The Shapeshifter

In collaboration with a composer, a writer and a video-maker Janssen creates a synergistic Gesamtkunstwerk inspired by Ivy; a twelve year old girl that lives partly detached from civilization together with her mother. In a small red mobile home she coexists with her animals and nature on the fringe of Dutch urbanity. The stories this girl told Janssen inspired her to create an installation piece focusing on Ivy’s way of shifting personalities between civilization and her own private universe.

 

Janssen uses Ivy as the starting point for an exploration of childlike wonderment and the consequences of becoming an adult. She regrets the loss of the magical thought and of the possibility of losing oneself in an unknown sensation which seems to dwindle with age.

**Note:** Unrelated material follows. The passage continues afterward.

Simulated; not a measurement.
{"formula": "FrICl6", "space_group": "R-3m", "property": "refractive index and optical absorption", "method": {"name": "r²SCAN+rVV10 by independent particles, moved to HSE06's gap, without excitons, local fields, phonons or spin–orbit coupling", "program": "dft", "known_error": "In our tests on 54 crystals with direct gaps over 1.2 eV, it missed the refractive index measured below the gap by 3% on average, while Abbe numbers were about a quarter too high, and absorption near the edge was often only half the measured."}, "notes": ["The onsets share the error of HSE06's gap. In our tests on 150 semiconductors to which it gave 1 to 4 eV, HSE06 missed the measured gap by 0.3 eV on average, and was up to about 1 eV too narrow in ionic ones.", "Coordinates of k are in the reciprocal axes of the conventional cell.", "The remaining notes are on the crystal's structure and ground state.", "Nearly all the compounds of Fr from which the hull is built are copies of like elements' compounds, so a missing competing phase is likelier than usual.", "The gap of a halide in r²SCAN+rVV10 is typically 25 to 35% too narrow, by our tests.", "With spin–orbit coupling a gap in r²SCAN+rVV10 is usually too narrow, so it needn't be nearer the real one than the gap without."], "caution": "Some of these results are doubtful; see the notes after them.", "structure": {"cell": {"a": 9.896, "c": 8.994}, "sites": [["Fr", "3a", 0, 0, 0], ["I", "3b", 0, 0, 0.5], ["Cl", "18h", 0.1177, 0.8823, 0.663]], "relaxed_in": "r²SCAN+rVV10", "starting_structure": "a guess, made by putting other elements into another crystal's structure, with its cell estimated from like compounds, by learned potentials and a fit to DFT's volumes"}, "values": {"refractive_index_at_long_wavelengths": 2.2, "electronic_permittivity": 4.85, "refractive_index_at_589_nm": 2.45, "refractive_index_at_589_nm_by_polarisation": {"across c": 2.42, "along c": 2.49}, "birefringence_at_long_wavelengths": 0.058, "birefringence_at_589_nm": 0.073, "abbe_number": 4.8, "onset_of_direct_absorption_at_1_per_μm_eV": 2.91, "onset_above_band_gap_eV": 0.05, "onset_of_direct_absorption_at_10_per_μm_eV": 2.97, "direct_absorption_at_589_nm_per_μm": 0, "efficiency_of_an_ideal_solar_cell_0.5_μm_thick_by_direct_absorption_percent": 5.6}, "ground_state": {"method": "r²SCAN+rVV10", "program": "dft", "energy_above_hull_meV_per_atom": 13, "magnetic_order": "none"}, "notes_on_the_results": {"notes": ["Every transition is moved up by 0.46 eV, which makes the least direct gap 2.91 eV, as in HSE06. The band gap in HSE06 is 2.85 eV, and without phonons nothing is absorbed between the two.", "The transition across r²SCAN+rVV10's least direct gap, at a point near k = (0.01, 0.01, 0.76), is allowed: its Kane energy 2|p|²/m is 2.56 eV, as a mean over polarisations (3.8 across c and 0.00 along c). That is summed over the 2 transitions within about 0.03 eV of the lowest.", "The polarisations' onsets lie close together: their spread, from where one reaches 1 per μm to where all do, is 0.07 eV.", "Up to 10 eV, the mean ε₂, smoothed by 0.1 eV, has peaks of 10 at 3.2 eV and 8.0 at 5.0 eV.", "Sunlight (AM1.5G) offers 2.7 mA/cm² above the band gap of 2.85 eV, of which a film 500 nm thick on a mirror, with no reflection at its front, absorbs 2.4 by direct transitions. With only the radiative loss of a perfect absorber with that gap, a film's efficiency would be 5.6%.", "Spin–orbit coupling, which is left out, narrows the least direct gap by 0.48 eV, and may move the onsets by as much. The Abbe number would be lower, with the edge so near to blue light. A solar cell's efficiency could be far from this one."]}, "run_times": {"this_property": ["HSE06 single point with band energies (8 atoms, 54 k-points, bands at 5 k-points): 24 s on 16 vCPUs (Intel Xeon).", "r²SCAN+rVV10 single point with independent-particle optics, 2 runs (8 atoms, 80 k-points): 15 s (1 k-point for the optics, 17 empty bands) and 93 s (45 empty bands, k·p interpolation between the k-points) on 4 vCPUs (AMD EPYC).", "Together these used 14 vCPU-minutes."]}}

Together with composer Anthony Fiumara, writer/theater producer Marjolijn van Heemstra and artist/video maker Anneke Savert she tries to create an environment that resparks this sense of wonder. The experience is constructed out of paintings, an electronic sound-installation by Fiumara, a story by van Heemstra and a short movie by Savert and Janssen.

 

Janssen’s remarkable technique is very well suited for the depiction of the intensity of a childlike experience. In a style that holds the midway between magical- and photo-realism she shows a world viewed completely uninhibited. For The Shapeshifter she focuses on the continuous questing and loss of innocence that accompany the process of growing older. In this effort her visual language switches between the microcosms of meticulously painted marvels of nature seen from a child’s perspective to the violent inner turmoils of an adolescent girl. This interplay between micro- and macro- levels of experience seems to be a set value for her work. She repeatedly represents the larger issues of life from a modest perspective while the more private, inner struggles are connected to grand forces of nature and superhuman displays of emotion.

 

The aforementioned is clearly commonplace for fairy tales, myths and folklore. In these stories children often endure various gruesome trials to become more mature (and responsible)in the end. Moral expectations are wrapped in an layer of often playful symbolism. In that sense The Shapeshifter can be seen as a contemporary telling of an age old story. All the while Ivy does really exist and she lives in her red mobile home on the borders of Dutch civilization. Between suburbs, train tracks and highways there seems to be a place for a self-created universe. A Universe in which fact and fiction overlap and together make for a place that stimulates all human senses. Janssen wishes to recover a certain collective memory of magic that seemed so natural as a child. She wants to challenge the visitors of her exhibition to briefly revisit their childhood.